After a nine-year trial period, California’s Central Coast recently began to feel like home. Then I went and confused myself by going back to my hometown of Steamboat Springs, Colorado, for Christmas.

The week before leaving, I caught myself driving down the street enjoying this place I live, not judging it or categorizing it—a better or worse part of town, these attractive features, those not-so-desirable features. And oddly, after resisting it for so long, feeling at home didn’t scare me.

Barn in front of the Steamboat ski mountain
Steamboat Springs in all its glory.

Home is a potpourri. It includes a sense of belonging and acceptance—both of oneself and of the place—but also a familiarity, a sense that here, things are as they should be. It takes time for a spot of earth to transform into a home, and the process is somewhat mysterious.

After graduating from college and before moving to the Central Coast, I never lived anywhere more than two years. I never intended to stay, but at some point the prospect of finding the grocery store and post office all over again in a new town overwhelmed me.

During that itinerant period Steamboat held unqualified home status. It probably helped that I lived in the same house from preschool through my senior year and generally enjoyed childhood.

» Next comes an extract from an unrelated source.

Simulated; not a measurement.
{"material": "amorphous Sn₇₈Si₂₂ oxide", "nominal_atomic_percent": {"O": 66.67, "Si": 7.33, "Sn": 26.0}, "how_its_cells_were_made": "The learned potential PET-MAD-S 1.6 cooled 6 melts of about 100 atoms (starting temperature 3100 to 3900 K) at 69 to 86 K/ps, with its pressure corrected to DFT's, to 45% of their starting temperature, and then to 300 K in a few ps. VASP, in r²SCAN+rVV10 without spin, then relaxed each glass's atoms and volume at 0 K. Springs kept the hot anions from pairing. So fast a quench leaves more disorder than a real glass has, and the composition may really crystallise or unmix.", "cell": "Number 2 of 6. One cell's values scatter about the glass's.", "atoms_in_the_cell": {"O": 68, "Si": 8, "Sn": 26}, "structure": {"method": "A learned potential's quench, last relaxed in r²SCAN+rVV10 by our DFT code.", "cubic_cell_side_angstrom": 10.998, "positions_angstrom": {"O": [[9.18, 2.51, 10.81], [0.89, 8.42, 2.42], [4.29, 4.74, 3.8], [5.68, 10.98, 7.43], [1.6, 10.94, 8.31], [2.28, 10.99, 0.77], [4.41, 6.74, 2.16], [2.8, 0.99, 3.33], [8.29, 10.65, 7.5], [10.98, 5.09, 10.36], [3.3, 5.1, 9.43], [0.18, 0.49, 2.74], [1.92, 3.6, 3.89], [7.96, 5.64, 3.85], [7.37, 9.07, 5.96], [9.29, 6.76, 9.07], [6.66, 10.48, 9.74], [6.59, 2.5, 10.79], [5.31, 8.36, 4.66], [2.88, 5.67, 6.36], [4.93, 4.17, 0.78], [0.96, 6.64, 8.4], [8.19, 7.66, 0.41], [3.78, 10.43, 5.34], [8.1, 5.15, 0.79], [10.47, 4.74, 7.74], [3.6, 9.41, 2.14], [2.96, 7.61, 10.79], [5.94, 9.25, 0.77], [8.15, 4.28, 9.38], [5.59, 6.71, 10.59], [4.2, 7.68, 8.31], [7.67, 3.85, 6.22], [10.02, 2.28, 5.04], [8.86, 10.77, 3.99], [6.28, 5.4, 8.24], [9.66, 7.77, 3.49], [7.05, 0.96, 5.21], [7.19, 7.94, 2.99], [3.68, 9.86, 9.62], [10.66, 4.96, 4.76], [10.48, 9.02, 7.44], [0.17, 9.75, 5.06], [4.91, 3.99, 6.82], [2.24, 6.42, 3.86], [5.73, 10.62, 3.21], [7.58, 1.76, 8.62], [2.02, 8.77, 6.93], [5.94, 5.98, 5.81], [0.41, 7.21, 5.6], [2.51, 2.3, 8.88], [8.01, 0.53, 1.31], [0.16, 0.82, 10.38], [2.54, 5.22, 1.57], [0.94, 9.06, 10.08], [5.53, 1.93, 2.19], [10.78, 2.79, 1.85], [6.97, 7.95, 8.88], [8.16, 2.86, 3.12], [1.58, 1.06, 5.47], [8.58, 6.9, 6.4], [1.66, 3.51, 6.54], [9.86, 9.87, 1.22], [10.39, 0.99, 7.43], [10.32, 5.7, 2.06], [9.11, 9.56, 9.59], [4.06, 2.01, 5.42], [4.2, 1.51, 0.22]], "Si": [[7.85, 2.79, 9.84], [3.12, 0.81, 4.93], [6.98, 0.26, 8.33], [3.34, 5.69, 2.91], [10.62, 5.8, 8.97], [5.33, 2.67, 0.72], [6.42, 4.73, 6.71], [0.59, 8.71, 6.22]], "Sn": [[0.69, 2.14, 3.74], [1.98, 8.98, 0.89], [7.98, 9.67, 0.28], [7.24, 1.09, 3.15], [4.07, 0.37, 1.97], [1.26, 1.78, 7.38], [2.3, 8.24, 8.81], [0.84, 5.39, 6.49], [3.4, 3.86, 5.32], [8.53, 8.39, 7.7], [3.87, 5.75, 0.19], [7.48, 6.14, 9.92], [2.71, 0.67, 9.92], [10.08, 1.0, 1.04], [7.18, 7.29, 5.0], [0.33, 6.58, 3.56], [8.47, 6.65, 2.13], [5.33, 8.69, 9.83], [10.38, 9.65, 3.21], [5.3, 8.49, 2.65], [9.04, 0.62, 5.85], [8.83, 4.0, 4.62], [4.25, 5.7, 7.86], [5.74, 10.23, 5.54], [10.74, 10.45, 8.98], [9.92, 4.22, 0.73]]}}, "density": {"method": "The volume that VASP's r²SCAN+rVV10 gave after the learned potential's quench.", "known_error": "It was 4% from the measured density (root mean square) in 45 oxide glasses and dense films.", "g_per_cm3": 5.49}, "thermal_conductivity": {"method": "Calculated by the harmonic theory of Allen and Feldman, in r²SCAN+rVV10 without spin, by our plane-wave PAW DFT code. That relaxed the cell's atoms again at its volume, to 0.003 eV/Å, and found its force constants by perturbation theory, at 500 eV and Γ. They were interpolated to 4×4×4 wavevectors, with the long-ranged forces of the Born charges. A mode's diffusivity sums its couplings to the others by the heat flux, and we gave that sum's delta function a Gaussian's standard deviation of 1.2 meV, which is four spacings of the lower half of the modes. The modes have Bose–Einstein statistics, and the structure is frozen at every temperature. Anharmonicity, the long free paths of sound waves, any electrons' heat and a film's interfaces are left out.", "known_error": "It usually reads low, and it failed its check on films. For about 55 bulk oxide glasses at room temperature, it gave a median 0.8 of the measured value, and 0.65 to 1.1 for eight in ten. About a quarter of those were measured as diffusivities, which we multiplied by our own heat capacities. For 19 oxide and nitride films the median was 0.8 too, but that range was 0.5 to 1.6, and it predicted the changes between one laboratory's films no better than assuming none. In–Zn and In–Ga–Zn oxides read 0.45 to 0.75, and no oxide of Hf or Zr could be checked. Other temperatures are nearly unchecked, and the cold values can be much lower still, as Si₃N₄'s was at 100 K.", "at_300_k_w_per_m_k": 0.701, "along_x_y_and_z_at_300_k_w_per_m_k": [0.651, 0.69, 0.762], "by_temperature_w_per_m_k": {"100 K": 0.39, "150 K": 0.515, "200 K": 0.6, "250 K": 0.66, "300 K": 0.701, "400 K": 0.752, "500 K": 0.781, "600 K": 0.798}}, "dielectric_response": {"method": "Perturbation theory in r²SCAN+rVV10 by our DFT code, on a shifted 2×2×2 mesh, with the ions' part from the harmonic modes at Γ. One soft mode can dominate that part in a cell.", "known_error": "These weren't themselves checked against measurements. In 356 oxide cells both constants were a median 2% above those of a method in VASP, whose static constant erred by about 25% against measured oxides. That one was 1.6 to 1.8 times too high for five of nine films with much La or Zr, and only 0.4 to 0.6 of the four highest measured constants, those of Nb₂O₅, SrTa₂O₆, LaLuO₃ and a bismuth borate.", "electronic_dielectric_constant": 3.72, "static_dielectric_constant": 11.1, "mean_born_charges_e": {"O": -1.93, "Si": 3.35, "Sn": 4.02}}, "run_times": ["r²SCAN+rVV10 relaxation, perturbation theory with a field and Allen–Feldman sums in our DFT code (102 atoms): 772 s on 16 vCPUs (AMD EPYC)."]}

A good part of our self-concept is wrapped up in the corner of the world we choose to call home. For several years, I had a dual identity. In California, I’d say, “I’m going home for Christmas,” and when I was leaving Steamboat, I’d say, “I’m going home Sunday.” Even this year, I refused to raise my hand in church when the lector asked who was visiting from out of town.

I have yet to figure out what you lose and what you gain when your hometown is no longer your home. I do know Steamboat’s beauty makes my breath catch in a way it didn’t when I lived there. I also know I have lost the Coloradan’s conviction that you are not really living unless you have to contend with snow nine months of the year.

Driving to the airport in Denver on one of the only truly cold days during my trip, I saw an underdressed woman hitchhiking on the side of the road. She looked as if she were leaving somewhere rather than going to somewhere. The look on her face reminded me that I am incredibly fortunate to be able to do both.